The Buddha spoke of two kinds of selves. The first one is the personal self, or as some Buddhist refer to it, the conventional self. This is the one we know as our self. It has a history. I was born on such and such a date. It has feelings and moods. It has longings. It is full of passion and sometimes, despair. This is the self that goes to work and raises a family. This is the self that experiences suffering and gets sick. This is the self that ages and eventually dies.
Shut your eyes; feel your self. There is no escape from it. When you say, “I”, this self is saying, “I”. Or when you say, "I am not I,” this self is saying this. Of those who claim there is no self, it is the conventional self which claims there is no self. Paradoxically, we affirm and deny the conventional self with the conventional self.
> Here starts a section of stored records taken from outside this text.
First-principles data

crystal & case & method & result \\
\hline
single gas-phase pair of neutral Sn and Tl atoms & most stable electronic state found within the spin-unrestricted approach & scalar-relativistic r²SCAN & total spin squared ⟨S²⟩ at an interatomic distance of 0.4 Å 0.77; total spin squared ⟨S²⟩ at an interatomic distance of 0.45 Å 0.76; total spin squared ⟨S²⟩ at an interatomic distance of 0.5 Å 0.75; total spin squared ⟨S²⟩ at an interatomic distance of 0.6 Å 1.77; total spin squared ⟨S²⟩ at an interatomic distance of 0.7 Å 0.76; total spin squared ⟨S²⟩ at an interatomic distance of 0.8 Å 0.75 \\
single gas-phase pair of neutral Li and Ir atoms & most stable electronic state found within the spin-unrestricted approach & scalar-relativistic r²SCAN & total spin squared ⟨S²⟩ at an interatomic distance of 0.4 Å 0.00; total spin squared ⟨S²⟩ at an interatomic distance of 0.45 Å 0.00; total spin squared ⟨S²⟩ at an interatomic distance of 0.5 Å 0.00; total spin squared ⟨S²⟩ at an interatomic distance of 0.6 Å 0.00; total spin squared ⟨S²⟩ at an interatomic distance of 0.7 Å 0.00; total spin squared ⟨S²⟩ at an interatomic distance of 0.8 Å 0.00 \\
an isolated pair of neutral Ar and Ru atoms & lowest electronic state found, spin-unrestricted & scalar-relativistic r²SCAN & total spin squared ⟨S²⟩ at an interatomic distance of 0.25 Å 2.07; total spin squared ⟨S²⟩ at an interatomic distance of 0.3 Å 6.01; total spin squared ⟨S²⟩ at an interatomic distance of 0.35 Å 2.36; total spin squared ⟨S²⟩ at an interatomic distance of 0.4 Å 2.03; total spin squared ⟨S²⟩ at an interatomic distance of 0.45 Å 0.00; total spin squared ⟨S²⟩ at an interatomic distance of 0.5 Å 0.00 \\
isolated Si⁰–Si⁰ atom pair & most stable electronic state found within the spin-unrestricted approach & scalar-relativistic r²SCAN & total spin squared ⟨S²⟩ at an interatomic distance of 0.9 Å 0.00; total spin squared ⟨S²⟩ at an interatomic distance of 1 Å 0.00; total spin squared ⟨S²⟩ at an interatomic distance of 1.1 Å 0.00; total spin squared ⟨S²⟩ at an interatomic distance of 1.2 Å 0.00; total spin squared ⟨S²⟩ at an interatomic distance of 1.3 Å 0.00; total spin squared ⟨S²⟩ at an interatomic distance of 1.4 Å 0.00 \\
an isolated pair of neutral C and Tl atoms & lowest electronic state found, spin-unrestricted & scalar-relativistic r²SCAN & total spin squared ⟨S²⟩ at an interatomic distance of 0.2 Å 0.75; total spin squared ⟨S²⟩ at an interatomic distance of 0.25 Å 0.75; total spin squared ⟨S²⟩ at an interatomic distance of 0.3 Å 0.76; total spin squared ⟨S²⟩ at an interatomic distance of 0.35 Å 0.76; total spin squared ⟨S²⟩ at an interatomic distance of 0.4 Å 0.75; total spin squared ⟨S²⟩ at an interatomic distance of 0.45 Å 0.75 \\
an isolated pair of neutral Ta and Pt atoms & lowest electronic state found, spin-unrestricted & scalar-relativistic r²SCAN & total spin squared ⟨S²⟩ at an interatomic distance of 1.6 Å 1.39; total spin squared ⟨S²⟩ at an interatomic distance of 1.8 Å 1.39; total spin squared ⟨S²⟩ at an interatomic distance of 2 Å 1.42 \\
single gas-phase pair of neutral Mn and Au atoms & most stable electronic state found within the spin-unrestricted approach & scalar-relativistic r²SCAN & total spin squared ⟨S²⟩ at an interatomic distance of 0.7 Å 2.05; total spin squared ⟨S²⟩ at an interatomic distance of 0.8 Å 2.04; total spin squared ⟨S²⟩ at an interatomic distance of 0.9 Å 2.04; total spin squared ⟨S²⟩ at an interatomic distance of 1 Å 2.03; total spin squared ⟨S²⟩ at an interatomic distance of 1.1 Å 2.03; total spin squared ⟨S²⟩ at an interatomic distance of 1.2 Å 2.01 \\
single gas-phase pair of neutral Sr and Zr atoms & most stable electronic state found within the spin-unrestricted approach & scalar-relativistic r²SCAN & total spin squared ⟨S²⟩ at an interatomic distance of 2.2 Å 6.09; total spin squared ⟨S²⟩ at an interatomic distance of 2.4 Å 6.28; total spin squared ⟨S²⟩ at an interatomic distance of 2.6 Å 6.43 \\
single gas-phase pair of neutral Ne and Pt atoms & most stable electronic state found within the spin-unrestricted approach & scalar-relativistic r²SCAN & total spin squared ⟨S²⟩ at an interatomic distance of 0.6 Å 0.00; total spin squared ⟨S²⟩ at an interatomic distance of 0.7 Å 0.47; total spin squared ⟨S²⟩ at an interatomic distance of 0.8 Å 0.48; total spin squared ⟨S²⟩ at an interatomic distance of 0.9 Å 0.00; total spin squared ⟨S²⟩ at an interatomic distance of 1 Å 0.00; total spin squared ⟨S²⟩ at an interatomic distance of 1.1 Å 0.00 \\
an isolated pair of neutral Cl and Rh atoms & lowest electronic state found, spin-unrestricted & scalar-relativistic r²SCAN & total spin squared ⟨S²⟩ at an interatomic distance of 1.2 Å 2.01; total spin squared ⟨S²⟩ at an interatomic distance of 1.3 Å 2.01; total spin squared ⟨S²⟩ at an interatomic distance of 1.4 Å 2.01; total spin squared ⟨S²⟩ at an interatomic distance of 1.5 Å 2.01; total spin squared ⟨S²⟩ at an interatomic distance of 1.6 Å 2.01; total spin squared ⟨S²⟩ at an interatomic distance of 1.8 Å 2.01 \\
an isolated pair of neutral Ni and In atoms & lowest electronic state found, spin-unrestricted & scalar-relativistic r²SCAN & total spin squared ⟨S²⟩ at an interatomic distance of 1.3 Å 0.82; total spin squared ⟨S²⟩ at an interatomic distance of 1.4 Å 0.76; total spin squared ⟨S²⟩ at an interatomic distance of 1.5 Å 0.76; total spin squared ⟨S²⟩ at an interatomic distance of 1.6 Å 0.76; total spin squared ⟨S²⟩ at an interatomic distance of 1.8 Å 0.76; total spin squared ⟨S²⟩ at an interatomic distance of 2 Å 0.78 \\
an isolated pair of neutral Nb and Pt atoms & lowest electronic state found, spin-unrestricted & scalar-relativistic r²SCAN & total spin squared ⟨S²⟩ at an interatomic distance of 0.8 Å 3.76; total spin squared ⟨S²⟩ at an interatomic distance of 0.9 Å 3.76; total spin squared ⟨S²⟩ at an interatomic distance of 1 Å 3.78; total spin squared ⟨S²⟩ at an interatomic distance of 1.1 Å 3.77; total spin squared ⟨S²⟩ at an interatomic distance of 1.2 Å 3.77; total spin squared ⟨S²⟩ at an interatomic distance of 1.3 Å 3.76 \\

The self beyond the reach of the conventional self is silent and indifferent. It is undeniable, despite our denial.
Of the second kind of self that is beyond the scope of the personal, conventional self, it is absolutely unconventional. It is transpersonal and transcendent. In whatever direction we look, that is, either within or without, it is not there. It has no location. It was never born, hence, it cannot suffer or die. It is the noble witness, according to the Buddha. It is the lord of the conventional self. Nirvana is realized in the depth of this self. The Buddha's Noble Eightfold Path is really a path to this transcendent self insofar as the seeker attains nirvana in this very self according to the Buddha. What else might nirvana be attained with if not the very self (pratyatman)? It surely cannot be attained by the conventional self which subsists on the corporeal, being subject to destruction.
We can only approach this self by giving up the conventional self; by letting go of it thoroughly and completely. According to Dogen Zenji, “If the Way (marga) were attained by knowing that the self (atman) is Buddha, Sakyamuni long ago would not have undergone the hardships”.
Many Buddhists, and for that matter, many non-Buddhists, are confused about the self (or should I say “selves”?). Suffice it to say that when we empty out every possible idea about a self; and we are looking at our body, marvelously, no longer belonging to it, as if now it belonged to another, we are on the right track.